Russian church in China has first service in 51 years
SHANGHAI - Agence France-Presse
A priest holds a holy book during a service conducted by Russian Orthodox Patriarch Kirill at the Russian Embassy in Beijing during his first ever visit to China on May 12, 2013. AFP PhotoThe head of the Russian Orthodox Church held a service in a historic Shanghai church on Wednesday, its first in more than half a century, as worshippers said they hoped the building would be returned to them.
Patriarch Kirill, visiting China for the first time, held the two and a half hour ceremony in the blue-domed Russian Orthodox Mission Church, which dates back to the 1930s when the city had a sizeable Russian community.
Dressed in a red and yellow robe, the Patriarch bowed to hundreds of worshippers including women in headscarves and children wearing their best clothes, as a choir sang in the upper tier of the building.
"For half a century, no one has heard the sounds of a religious service in this church," said Michail Drozdov of the Russian Club in Shanghai.
The church -- officially Shanghai's Russian Orthodox cathedral -- has not hosted religious activities since 1962, according to Chinese academics. It is now used as an art gallery, having once been a machine shop.
Communist-ruled China exercises strict control over religion, requiring followers to worship in state-approved churches.
The Russian Orthodox faith is not among China's five officially-recognised religions, but the government allows followers to gather at the Russian Consulate in Shanghai for worship.
The worshippers at Wednesday's service, largely foreigners from eastern Europe, said they hoped for the return of the church, or at least greater access.
"There is hope," said Russian student Ira Pererva. "It was talked about at the highest levels but there is no result." Shanghai restored the church in the former French concession in 1988, but in the process destroyed the gold Cyrillic writing and religious icons on the walls, preservationists say.
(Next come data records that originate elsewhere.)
Simulation summary

With DFT-PBE, we obtain for As substituting for Si in SrCaSi in Pnma (25% As-doped) (remark: doubtful) a cell spin magnetic moment of 0.200 Bohr magnetons and a largest atomic spin magnetic moment of 0.041 Bohr magnetons.
Calculations on Hg substituting for Ga in Li3SrGaTe4 in P-43m (1 in 4) with PBE+U (remark: doubtful) yield a cell spin magnetic moment of 0.993 Bohr magnetons.
Calculations on Bi substituting for Se (site 1 of 4) in WMoS2Se2 in P3m1 (substituted fraction x = 1/12) with PBE+D3(BJ) (remark: doubtful) yield a cell spin magnetic moment of 0.116 Bohr magnetons and a largest atomic spin magnetic moment of 0.019 Bohr magnetons.
With PBE+D3(BJ), we obtain for Sn substituting for As (next to 1 Al and 3 Tl) in TlAlPAs in P3m1 (12.5% Sn-doped) (remark: doubtful: the moment doesn't fit the electron count, so bands are partly filled on this k-mesh) a cell spin magnetic moment of 0.663 Bohr magnetons and a largest atomic spin magnetic moment of 0.195 Bohr magnetons.
With optB88-vdW, we obtain for Ti substituting for Al in Sc2AlInN4 in P2/m (1 in 4) (remark: doubtful) a cell spin magnetic moment of 0.092 Bohr magnetons and a largest atomic spin magnetic moment of 0.052 Bohr magnetons.
Calculations on Y substituting for Zr in hafnium zirconate in I4_1/a (substituted fraction x = 1/4) with DFT-PBE yield a cell spin magnetic moment of 0.992 Bohr magnetons and a largest atomic spin magnetic moment of 0.129 Bohr magnetons.
With DFT-PBE, we obtain for N substituting for O (next to 1 Ge and 2 Si) in GeSiO4 in Cmmm (biaxial ε_∥ = +2% on (001) ≡ {001}_tet, 25% N) a cell spin magnetic moment of 1 Bohr magnetons and a largest atomic spin magnetic moment of 0.579 Bohr magnetons.
With DFT-PBEsol, we obtain for a neutral Pb-on-Te antisite (site 1 of 2) in Pb3Cd2S3Te2 in Cm (supercell of 30 atoms) (remark: doubtful) a cell spin magnetic moment of 0.208 Bohr magnetons and a largest atomic spin magnetic moment of 0.036 Bohr magnetons.
Calculations on As substituting for O in SiGeN2O in P2_1 (16.7% As-doped) with DFT-PBEsol yield a cell spin magnetic moment of 1 Bohr magnetons and a largest atomic spin magnetic moment of 0.369 Bohr magnetons.
Calculations on Si substituting for P (site 1 of 2) in CaFeP2O7 in P-1 (substituted fraction x = 1/8) with DFT-PBEsol yield a cell spin magnetic moment of 17 Bohr magnetons and a largest atomic spin magnetic moment of 3.510 Bohr magnetons.
Calculations on N substituting for O (6-fold site) in BST 50/50 in I4mm (substituted fraction x = 1/18) with PBE+U yield a cell spin magnetic moment of 1 Bohr magnetons and a largest atomic spin magnetic moment of 0.625 Bohr magnetons.
With DFT-PBEsol, we obtain for a neutral In vacancy (site 1 of 3) in In3GaAl2P6 in P3m1 (supercell of 36 atoms) (remark: doubtful) a cell spin magnetic moment of 0.178 Bohr magnetons and a largest atomic spin magnetic moment of 0.015 Bohr magnetons.
Calculations on Bi substituting for Mo in WMoSeTe3 in P3m1 (substituted fraction x = 1/4) with RPBE (remark: doubtful: the moment doesn't fit the electron count, so bands are partly filled on this k-mesh) yield a cell spin magnetic moment of 1.125 Bohr magnetons and a largest atomic spin magnetic moment of 0.133 Bohr magnetons.
Calculations on Al substituting for Si in TiSiO4 in F-43m (25% Al) with DFT-r2SCAN yield a cell spin magnetic moment of 1 Bohr magnetons and a largest atomic spin magnetic moment of 0.100 Bohr magnetons.
Calculations on Cd substituting for Ga (site 1 of 3) in Ga3AlP2As2 in Pmm2 (8.33% Cd-doped) with DFT-PBE (remark: doubtful) yield a cell spin magnetic moment of 0.206 Bohr magnetons and a largest atomic spin magnetic moment of 0.020 Bohr magnetons.
Calculations on a neutral Si vacancy in Ge2Si in C2/m (in-plane biaxial strain of +0.5%, (001) orientation (pseudocubic {311}), 36-atom simulation cell) with PW91 (remark: doubtful) yield a cell spin magnetic moment of 0.236 Bohr magnetons and a largest atomic spin magnetic moment of 0.033 Bohr magnetons.
With DFT-PBEsol, we obtain for a neutral Si vacancy (site 1 of 2) in HfTiSi2O8 in I-4m2 (supercell of 36 atoms) (remark: doubtful) a cell spin magnetic moment of 4 Bohr magnetons and a largest atomic spin magnetic moment of 1.014 Bohr magnetons.
Calculations on In substituting for Mo in WMoTe4 in P-6m2 (substituted fraction x = 1/4) with DFT-HSE06 (remark: doubtful) yield a cell spin magnetic moment of 0.500 Bohr magnetons and a largest atomic spin magnetic moment of 0.061 Bohr magnetons.
Calculations on a neutral Cr vacancy in AuCrO2 in C2/m (supercell of 32 atoms) with DFT (LDA) yield a cell spin magnetic moment of 2.024 Bohr magnetons and a largest atomic spin magnetic moment of 2.177 Bohr magnetons.
Calculations on a neutral Al vacancy (site 1 of 3) in InAl3O6 in Cm (supercell of 30 atoms) with DFT-r2SCAN yield a cell spin magnetic moment of 3 Bohr magnetons and a largest atomic spin magnetic moment of 0.614 Bohr magnetons.
With PBE+rVV10L, we obtain for N substituting for O in sodium rhenate(VII) in I4_1/a (6.25% N-doped) a cell spin magnetic moment of 1.002 Bohr magnetons and a largest atomic spin magnetic moment of 0.466 Bohr magnetons.
Calculations on a neutral Si vacancy (site 7 of 8) in GeSi4 in Cm (supercell of 30 atoms) with MS2 (remark: doubtful: the moment doesn't fit the electron count, so bands are partly filled on this k-mesh) yield a cell spin magnetic moment of 0.666 Bohr magnetons and a largest atomic spin magnetic moment of 0.164 Bohr magnetons.
With r²SCAN+rVV10, we obtain for a neutral Cd vacancy in stannite copper cadmium tin sulphide (supercell of 32 atoms) (remark: doubtful: the moment doesn't fit the electron count, so bands are partly filled on this k-mesh) a cell spin magnetic moment of 0.889 Bohr magnetons and a largest atomic spin magnetic moment of 0.056 Bohr magnetons.
With DFT-PBE, we obtain for a neutral N vacancy (site 3 of 8) in SiGe5N8 in Pm (supercell of 28 atoms) (remark: doubtful) a cell spin magnetic moment of 0.387 Bohr magnetons and a largest atomic spin magnetic moment of 0.022 Bohr magnetons.
Calculations on C substituting for N (site 1 of 2) in beta-tritin tetranitride in P6_3/m (6.25% C-doped) with DFT-PBEsol yield a cell spin magnetic moment of 1 Bohr magnetons and a largest atomic spin magnetic moment of 0.371 Bohr magnetons.
With DFT-PBEsol, we obtain for Co substituting for Ag in KAgO in I4/mmm (substituted fraction x = 1/12) a cell spin magnetic moment of 2 Bohr magnetons and a largest atomic spin magnetic moment of 1.604 Bohr magnetons.
With DFT-PBE, we obtain for Pb substituting for Al (site 2 of 5) in YAl5N6 in P3m1 (substituted fraction x = 1/15) a cell spin magnetic moment of 1 Bohr magnetons and a largest atomic spin magnetic moment of 0.096 Bohr magnetons.
With PBEsol+D3, we obtain for a neutral Ga vacancy (next to 1 Ga and 3 Se) in InGa3Se3S in P3m1 (supercell of 32 atoms) (remark: doubtful) a cell spin magnetic moment of 0.319 Bohr magnetons and a largest atomic spin magnetic moment of 0.041 Bohr magnetons.
With DFT-r2SCAN, we obtain for Zn substituting for Ga (site 1 of 3) in Ga3AlO6 in R3 (substituted fraction x = 1/12) a cell spin magnetic moment of 1 Bohr magnetons and a largest atomic spin magnetic moment of 0.130 Bohr magnetons.
With BLYP, we obtain for a neutral Si vacancy (site 2 of 6) in SiGe in P3m1 (supercell of 48 atoms) (remark: doubtful) a cell spin magnetic moment of 0.294 Bohr magnetons and a largest atomic spin magnetic moment of 0.062 Bohr magnetons.
Calculations on Cu substituting for Co in RhCo in R-3m (substituted fraction x = 1/16) with DFT-PBEsol (remark: doubtful) yield a cell spin magnetic moment of 31.45 Bohr magnetons.
With rSCAN, we obtain for Hg substituting for Al (site 2 of 2) in GaAlP2 in R3m (substituted fraction x = 1/8) (remark: doubtful: the moment doesn't fit the electron count, so bands are partly filled on this k-mesh) a cell spin magnetic moment of 0.556 Bohr magnetons and a largest atomic spin magnetic moment of 0.061 Bohr magnetons.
First-principles data

DFT-r2SCAN predicts that Pb7Ge3Sn4 (R3m, #160) (1.5 GPa) has a lattice constant a of 4.569 Å, a lattice constant c of 79.96 Å, a density of 7.386 g/cm³, a mean distance to the nearest neighbour of 2.780 Å and a mean distance from the Pb site to its 4 nearest neighbours of 2.856 Å. MACE-MPA-0 (machine-learned potential) gives CdSnO3 (C2/m, #12) a volume of 14 Å³/atom.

"Before, it was terrible," said another worshipper, a Ukrainian resident of Shanghai who asked not to be named. "We always hope it can be returned." But the Shanghai city government fears agreeing to the request could encourage other claims for religious property, according to a diplomatic source. Shanghai's Jewish community has also sought greater use of remaining synagogues.
The Shanghai government has occasionally let worshippers attend another, smaller Russian Orthodox church, St. Nicholas, which was used as a restaurant and bar in the late 1990s.
Once bitter foes during the Cold War, Russia and China have increased cooperation in recent years to counterbalance US global dominance.
Church members said Shanghai gave permission for the service after lengthy negotiations brokered by the Russian government in the months before the Patriarch's trip The ultra-conservative Patriarch Kirill is a close ally of Russian President Vladimir Putin.
"I am confident that the participation of the Russian Orthodox Church in the Russian-Chinese relations will promote the cordiality of these relations, their sincerity and genuine friendship," the Patriarch said on Sunday.
During his China visit, Kirill held a service at the Russian Embassy in Beijing and travelled to the northeastern city of Harbin, which also had a large Russian population before the Chinese Communists took power in 1949.